Besides the all-seeing UAVs, police patrol cars are being outfitted with surveillance technology known as “extraction devices,” which are capable of downloading data and images from cell phones, including photos and videos. These snooping tools override hidden information, can secure passwords and scoop up information on the cell phone user’s whereabouts. Local law enforcement agencies have allied themselves with the Department of Homeland Security (DHS) and are forcing wireless providers to surrender private text messages.

 

In New York City, a separate social media eavesdropping unit has been established to follow the users on Facebook and Twitter, two of the most popular social media websites which allow users to stay in touch via messages and photos. While the nation’s capital has incorporated automated license plate readers that snap pictures of vehicles traveling inside Washington, D.C., other large cities are looking to facial recognition technology to scan crowds for wanted individuals.

 

Perhaps the most controversial of the known surveillance devices is the so-called “Mobile Backscatter Vans.”Utilizing Transportation Security Administration x-ray technology, “these pornoscanner wagons look like regular vans and will cruise America’s streets, peering through the cars and clothes of anyone in range of its mighty isotope-cannon,” writes Cory Doctorow.

 

Technology is playing a vital role in this breach of our civil liberties, as well. As AMERICAN FREE PRESS has chronicled, “smartmeters” track a homeowner’s energy consumption, while Hollywood-like science-fiction “pre-crime” gadgetry predicts behavior patterns and targets those deemed to be “potential” rapists, thieves and murderers. Steven Spielberg’s Minority Report wasn’t too far off from the future when it was released to audiences in 2002. The film is set in the year 2054, where the police apprehend criminals based on foreknowledge provided by psychics. Right out of that movie, Massachusetts Institute of Technology is experimenting with facial expression machines that can determine from afar what a person is feeling.

 

Behind these space-age advancements lurk corporations like Google and Apple that track data from smartphones or data mine personal information, such as credit information or tax records. If consumers log on to any type of product that is embedded with certain computer surveillance technology, it is likely that somebody somewhere is amassing and storing information derived from it. If Internet service providers decide that subscribers are downloading too many movies on their computers, they can limit access to the Internet through a process known as “shaping bandwidth.” And don’t be too surprised if banks soon place microchips on credit cards that can transmit purchases directly to marketing agencies.

 

AFP has reported in depth on a San Antonio school district’s placement of radio frequency identification (RFID) implants on student IDs. Broken by AFP’s Mark Anderson, that story worked its way to other news media across the country. Unfortunately, though, the trend is expanding.

 

In the fall of 2012, high schools from Maryland to Massachusetts did away with daily roll calls, instead issuing ID cards to students so they could check in by swiping their cards through terminal readers.
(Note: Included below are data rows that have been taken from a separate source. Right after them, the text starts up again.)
Relaxed structures from a DFT study of the aqueous cleavage of the Si-N bond of Si(NH2)3-N(CH3)SiH3 (a cluster model of SiCN) by water (helped by H3PO4); 3 further explicit waters

They can include metastable forms and fragments. Learned potentials proposed many of the starting structures.

The reactants' complex (1 C, 23 H, 4 N, 8 O, 1 P and 2 Si atoms, singlet), relaxed in B3LYP-D4 in a continuum of water:
39
pbc="F F F"
C -1.812 3.388 0.825
N -0.484 2.863 0.42
Si 0.829 3.984 0.621
Si -0.402 1.269 -0.181
N 1.162 0.722 -0.647
N -0.73 0.145 1.228
N -1.565 0.99 -1.364
O -2.344 -1.975 -1.769
O -0.594 -2.452 0.216
P 0.757 -2.947 -0.266
O 0.605 -4.293 -1.098
O 1.305 -1.927 -1.372
O 1.787 -3.189 0.801
O 1.542 0.612 2.826
O -1.223 -4.132 -3.003
O 3.279 -1.111 1.638
H -2.216 4.087 0.074
H -2.54 2.574 0.953
H -1.745 3.919 1.789
H 0.565 5.227 -0.151
H 2.088 3.366 0.154
H 0.956 4.371 2.051
H 1.892 0.734 0.069
H 1.54 1.147 -1.496
H 0.023 0.25 1.949
H -1.628 0.334 1.686
H -2.2 1.721 -1.672
H -1.872 0.054 -1.639
H -1.755 -2.137 -0.982
H -3.247 -2.121 -1.45
H -0.731 -0.861 0.923
H -0.074 -4.251 -1.841
H 3.681 -0.719 0.848
H 1.225 -0.957 -1.107
H 2.203 -0.01 2.424
H -1.716 -3.336 -2.677
H -0.839 -3.866 -3.853
H 1.541 0.406 3.772
H 2.739 -1.877 1.3

The products' complex (1 C, 23 H, 4 N, 8 O, 1 P and 2 Si atoms, singlet), relaxed in B3LYP-D4 in a continuum of water:
39
pbc="F F F"
C 1.776 -3.054 -0.16
N 1.174 -2.57 -1.411
Si 0.036 -3.55 -2.29
Si 0.996 1.174 -0.506
N 1.476 1.294 1.35
N -0.064 -0.277 -0.182
N 0.533 0.958 -2.416
O -2.702 0.56 -0.717
O -2.419 3.313 3.6
P -1.787 2.497 2.325
O -2.941 1.804 1.615
O -1.073 3.528 1.449
O -0.805 1.536 2.991
O 2.591 0.885 -0.826
O -0.632 -1.064 2.531
O 0.259 2.622 -0.546
H 2.532 -3.843 -0.321
H 0.99 -3.463 0.495
H 2.256 -2.221 0.377
H -1.133 -3.792 -1.409
H -0.363 -2.782 -3.494
H 0.572 -4.874 -2.713
H 1.991 0.469 1.676
H 2.099 2.094 1.505
H 0.276 -1.121 -0.719
H -1.045 -0.068 -0.491
H -0.48 1.023 -2.565
H 0.836 0.076 -2.845
H -2.738 1.231 -1.414
H 0.661 1.418 1.997
H -3.094 3.956 3.332
H 0.945 1.711 -2.978
H -0.157 -0.58 0.81
H -2.792 1.069 0.143
H 2.889 0.751 -1.737
H -0.809 -0.109 2.766
H -1.501 -1.49 2.512
H -0.22 3.002 0.272
H 1.871 -2.115 -2.004

An intermediate (1 C, 23 H, 4 N, 8 O, 1 P and 2 Si atoms, singlet), relaxed in B3LYP-D4 in a continuum of water:
39
pbc="F F F"
C -1.323 -1.906 -2.396
N -0.324 -1.312 -1.503
Si 1.103 -2.202 -1.144
Si -0.607 0.292 -0.739
N 0.589 1.243 -1.982
N -1.784 -0.487 0.623
N -0.791 2.059 0.143
O -1.98 0.797 -1.663
O 1.916 1.867 1.581
P 1.493 0.425 1.637
O 0.79 -0.012 0.31
O 2.857 -0.436 1.638
O 0.654 0.026 2.832
O -1.643 1.484 2.996
O 2.908 2.656 -0.785
O -0.454 -2.445 2.606
H -2.317 -1.99 -1.918
H -1.035 -2.925 -2.696
H -1.452 -1.331 -3.333
H 1.221 -2.75 0.239
H 2.373 -1.478 -1.424
H 1.1 -3.396 -2.04
H 0.941 0.58 -2.676
H 0.082 1.96 -2.507
H -2.617 -0.871 0.171
H -2.114 0.154 1.354
H -1.281 2.716 -0.469
H 0.118 2.473 0.382
H 1.417 1.704 -1.564
H 2.716 -1.392 1.739
H -1.315 2.034 1.027
H 0.147 -2.922 2.013
H -1.33 -1.263 1.123
H -2.258 1.103 3.639
H -0.82 0.936 3.055
H 2.785 3.614 -0.857
H -2.332 0.15 -2.286
H -0.01 -1.571 2.748
H 2.578 2.419 0.122

An intermediate (1 C, 23 H, 4 N, 8 O, 1 P and 2 Si atoms, singlet), relaxed in B3LYP-D4 in a continuum of water:
39
pbc="F F F"
C -0.669 0.857 3.002
N -1.093 -0.228 2.092
Si -2.21 -1.362 2.761
Si -0.738 -0.104 0.396
N -1.554 1.691 0.249
N -1.802 -0.645 -0.849
N 0.166 -1.858 0.346
O 3.863 -1.276 0.139
O 0.757 0.584 0.128
P 1.725 1.365 -0.862
O 3.123 1.271 -0.104
O 1.342 2.811 -0.948
O 1.789 0.606 -2.17
O -1.007 2.977 -2.445
O 2.126 -2.013 -1.852
O -0.655 0.318 -3.373
H -0.42 0.451 3.996
H -1.451 1.626 3.141
H 0.235 1.356 2.622
H -3.517 -0.736 3.11
H -1.662 -1.948 4.014
H -2.45 -2.437 1.769
H -2.54 1.688 0.529
H -1.509 2.088 -0.704
H -2.682 -0.16 -1.017
H -1.919 -1.639 -1.031
H -0.454 -2.662 0.486
H 0.684 -2.027 -0.531
H 3.292 -1.684 -0.558
H 3.441 0.325 0.021
H 0.862 -1.897 1.095
H -1.088 2.375 0.851
H 3.548 -1.651 0.976
H -0.964 2.101 -2.89
H -0.139 3.038 -1.983
H 2.01 -1.053 -2.096
H 2.382 -2.477 -2.662
H 0.277 0.406 -3.059
H -1.099 -0.076 -2.589

An intermediate (1 C, 23 H, 4 N, 8 O, 1 P and 2 Si atoms, singlet), relaxed in B3LYP-D4 in a continuum of water:
39
pbc="F F F"
C -0.113 -1.51 2.47
N -0.593 -0.526 1.476
Si -1.799 0.565 2.09
Si -0.546 -0.928 -0.243
N -1.159 -2.848 0.12
N -2.039 -0.757 -1.151
N 0.889 -1.608 -0.877
O 3.549 0.839 -0.086
O -0.082 0.749 -0.716
P 0.551 1.669 -1.768
O 1.982 1.096 -2.128
O 0.592 3.095 -1.327
O -0.234 1.572 -3.13
O 0.81 3.651 1.308
O 1.771 1.137 1.896
O -1.156 -0.774 -3.776
H -0.877 -2.257 2.749
H 0.199 -0.999 3.395
H 0.767 -2.047 2.085
H -2.145 1.58 1.072
H -1.273 1.234 3.308
H -3.046 -0.149 2.489
H -2.005 -2.88 0.697
H -0.464 -3.427 0.597
H -2.389 0.193 -1.262
H -2.824 -1.378 -0.962
H 1.623 -1.04 -1.287
H 1.124 -2.594 -0.864
H 4.196 1.555 0.003
H 2.628 1.032 -1.341
H 1.444 2.059 1.756
H -1.382 -3.332 -0.755
H 2.923 0.946 0.687
H -0.084 3.762 1.663
H 0.684 3.479 0.339
H -0.523 0.647 -3.435
H 0.993 0.576 1.666
H -1.523 -0.934 -2.856
H -0.468 -1.446 -3.899

An intermediate (1 C, 23 H, 4 N, 8 O, 1 P and 2 Si atoms, singlet), relaxed in B3LYP-D4 in a continuum of water:
39
pbc="F F F"
C 2.641 -1.881 0.979
N 1.387 -1.344 1.563
Si 1.175 -1.756 3.237
Si 0.458 -0.232 0.638
N 2.015 0.798 0.078
N -0.175 1.331 1.427
N -1.253 -1.034 1.148
O -3.437 0.011 -0.456
O 1.852 -0.182 -2.632
P 0.352 -0.054 -2.458
O 0.021 -0.519 -0.911
O -0.149 1.393 -2.54
O -0.47 -1.013 -3.304
O -3.069 -1.137 -2.866
O -1.809 2.232 -0.586
O 1.286 3.275 -1.305
H 2.574 -1.942 -0.116
H 2.815 -2.907 1.342
H 3.524 -1.275 1.244
H 2.387 -1.386 4.011
H 0.954 -3.215 3.409
H 0.007 -1.009 3.761
H 1.795 1.748 -0.281
H 2.469 0.335 -0.724
H -0.823 1.795 0.716
H 0.544 2.021 1.671
H -1.502 -1.006 2.142
H -2.053 -0.621 0.627
H 2.711 0.912 0.821
H -1.248 1.944 -1.357
H -1.236 -2.024 0.886
H 0.777 2.623 -1.863
H -0.733 1.188 2.277
H -2.082 -1.074 -3.051
H -3.362 -0.415 -1.353
H -2.507 1.54 -0.532
H -4.371 -0.046 -0.207
H 2.026 3.563 -1.858
H -3.493 -0.637 -3.578

An intermediate (1 C, 23 H, 4 N, 8 O, 1 P and 2 Si atoms, singlet), relaxed in B3LYP-D4 in a continuum of water:
39
pbc="F F F"
C -0.855 1.361 -3.122
N -0.229 0.348 -2.264
Si 0.635 -0.937 -3.03
Si -0.408 0.312 -0.49
N -1.114 2.16 -0.432
N 1.32 1.072 -0.101
N -2.254 -0.323 -0.582
O -0.739 0.38 1.35
O 1.594 -3.373 -0.471
P 1.209 -2.224 0.437
O 0.17 -1.303 -0.396
O 0.493 -2.697 1.707
O 2.397 -1.299 0.776
O 2.787 -0.435 3.209
O -1.704 -1.692 2.493
O 0.903 1.447 3.022
H -0.765 1.088 -4.183
H -1.937 1.473 -2.925
H -0.393 2.36 -3.016
H 0.772 -0.547 -4.464
H 2.016 -1.126 -2.521
H -0.04 -2.264 -3.037
H -0.53 2.829 -0.943
H -2.058 2.271 -0.815
H 1.929 0.286 0.235
H 1.357 1.805 0.613
H -2.251 -1.346 -0.524
H -2.883 0.011 0.157
H -1.164 2.496 0.534
H -0.868 -2.192 2.181
H -2.696 -0.09 -1.476
H 0.482 1.611 3.879
H 1.744 1.457 -0.948
H 2.636 -0.829 2.292
H -1.18 -0.422 1.806
H -2.448 -2.084 2.011
H -0.092 0.8 2.016
H 1.609 0.759 3.19
H 2.559 -1.141 3.831

An intermediate (1 C, 23 H, 4 N, 8 O, 1 P and 2 Si atoms, singlet), relaxed in B3LYP-D4 in a continuum of water:
39
pbc="F F F"
C 0.251 3.422 -1.644
N 1.068 2.351 -1.025
Si 2.675 2.868 -0.611
Si 0.337 0.871 -0.549
N 1.798 -0.246 -1.194
N -1.316 1.736 0.112
N -0.741 0.045 -1.806
O 0.503 0.141 0.918
O -1.802 -1.999 -0.458
P -2.384 -1.841 0.949
O -3.971 -1.575 0.644
O -1.86 -0.591 1.665
O -2.281 -3.096 1.797
O 0.756 -2.974 -0.787
O -0.138 -3.398 3.341
O 1.774 -2.255 1.717
H 0.881 4.043 -2.301
H -0.544 3.005 -2.28
H -0.211 4.087 -0.895
H 2.617 4.099 0.219
H 3.342 1.788 0.153
H 3.463 3.18 -1.831
H 1.52 -1.249 -1.167
H 2.104 -0.036 -2.149
H -1.073 2.474 0.781
H -1.943 2.167 -0.574
H -0.245 -0.356 -2.61
H -1.473 0.647 -2.197
H 2.629 -0.18 -0.597
H -0.369 -0.141 1.35
H -1.243 -0.775 -1.312
H -4.497 -1.477 1.454
H -1.862 1.032 0.642
H -0.187 -2.707 -0.654
H 1.152 -2.885 0.109
H -0.303 -2.907 4.16
H -0.963 -3.268 2.788
H 1.116 -2.636 2.348
H 1.421 -1.368 1.494

An intermediate (1 C, 23 H, 4 N, 8 O, 1 P and 2 Si atoms, singlet), relaxed in B3LYP-D4 in a continuum of water:
39
pbc="F F F"
C 0.38 3.196 -2.109
N 1.023 2.271 -1.153
Si 2.38 2.924 -0.305
Si 0.192 0.813 -0.712
N 1.738 -0.348 -1.016
N -1.523 1.795 -0.302
N -0.718 -0.098 -1.894
O 0.253 0.363 0.889
O -2.527 -1.742 -0.68
P -2.364 -1.914 0.896
O -3.788 -2.528 1.314
O -2.152 -0.571 1.546
O -1.352 -2.988 1.199
O 0.873 -3.067 -0.412
O 0.337 -3.051 3.307
O 2.092 -1.04 2.437
H 1.143 3.725 -2.704
H -0.256 2.648 -2.821
H -0.244 3.959 -1.611
H 2.005 4.086 0.549
H 2.962 1.869 0.557
H 3.405 3.408 -1.268
H 1.487 -1.34 -0.834
H 2.109 -0.285 -1.968
H -1.337 2.58 0.329
H -2.025 2.181 -1.107
H -0.202 -0.687 -2.548
H -1.432 0.404 -2.421
H 2.515 -0.135 -0.385
H -0.613 0.081 1.287
H -1.819 -1.158 -1.117
H -4.526 -1.9 1.241
H -2.176 1.173 0.191
H 1.554 -3.506 0.118
H 0.077 -3.042 0.175
H -0.138 -2.79 4.109
H -0.338 -3.011 2.582
H 1.513 -1.755 2.783
H 1.494 -0.519 1.858

An intermediate (1 C, 23 H, 4 N, 8 O, 1 P and 2 Si atoms, singlet), relaxed in B3LYP-D4 in a continuum of water:
39
pbc="F F F"
C -0.15 0.952 -3.166
N 0.396 0.165 -2.017
Si 1.834 -0.862 -2.451
Si 0.684 1.129 -0.311
N 1.504 2.405 -1.052
N -1.159 1.187 -0.059
N 0.776 2.029 1.433
O -1.517 -1.849 -1.187
O -0.056 -1.792 3.676
P -0.998 -1.492 2.388
O -2.273 -2.281 2.607
O -0.202 -1.982 1.157
O -1.212 0.023 2.332
O 2.325 -0.558 3.002
O -3.867 -1.747 0.426
O 1.386 -0.211 0.329
H -0.578 0.274 -3.916
H 0.643 1.544 -3.641
H -0.935 1.636 -2.816
H 1.733 -1.089 -3.911
H 1.738 -2.141 -1.729
H 3.068 -0.117 -2.143
H 1.75 2.453 -2.035
H 1.87 3.201 -0.538
H -1.349 0.705 0.881
H -1.513 2.148 0.016
H 0.259 1.453 2.118
H 0.387 2.977 1.472
H -1.016 -1.998 -0.342
H -2.427 -1.706 -0.852
H 0.84 -1.387 3.544
H 1.742 2.093 1.768
H -1.74 0.716 -0.758
H 3.101 -1.137 3.019
H 2.148 -0.398 2.049
H -4.277 -0.887 0.6
H -3.338 -1.945 1.243
H 0.762 -0.98 0.638
H -0.342 -0.532 -1.773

Educators near Philadelphia went above and beyond this, sending kids home with laptop computers that recorded their actions via hidden computer cameras, called webcams.

 

Governments from the local level all the way up to D.C. have been encouraging the good, old-fashioned snitch culture under the “See Something, Say Something” program, whereby neighbors turn in neighbors, for things like questioning the official version of 9-11 or for owning guns or stockpiling food. In 2004, DHS came under fire for enrolling truck drivers into a highway watch program, where they could report allegedly suspicious behavior. Following that program, the agency released a list of “characteristics” that qualify Americans as “domestic terrorists.”

 

As author Jim Redden stated in his book Snitch Culture, “Citizens are being turned into the eyes and ears of the state.”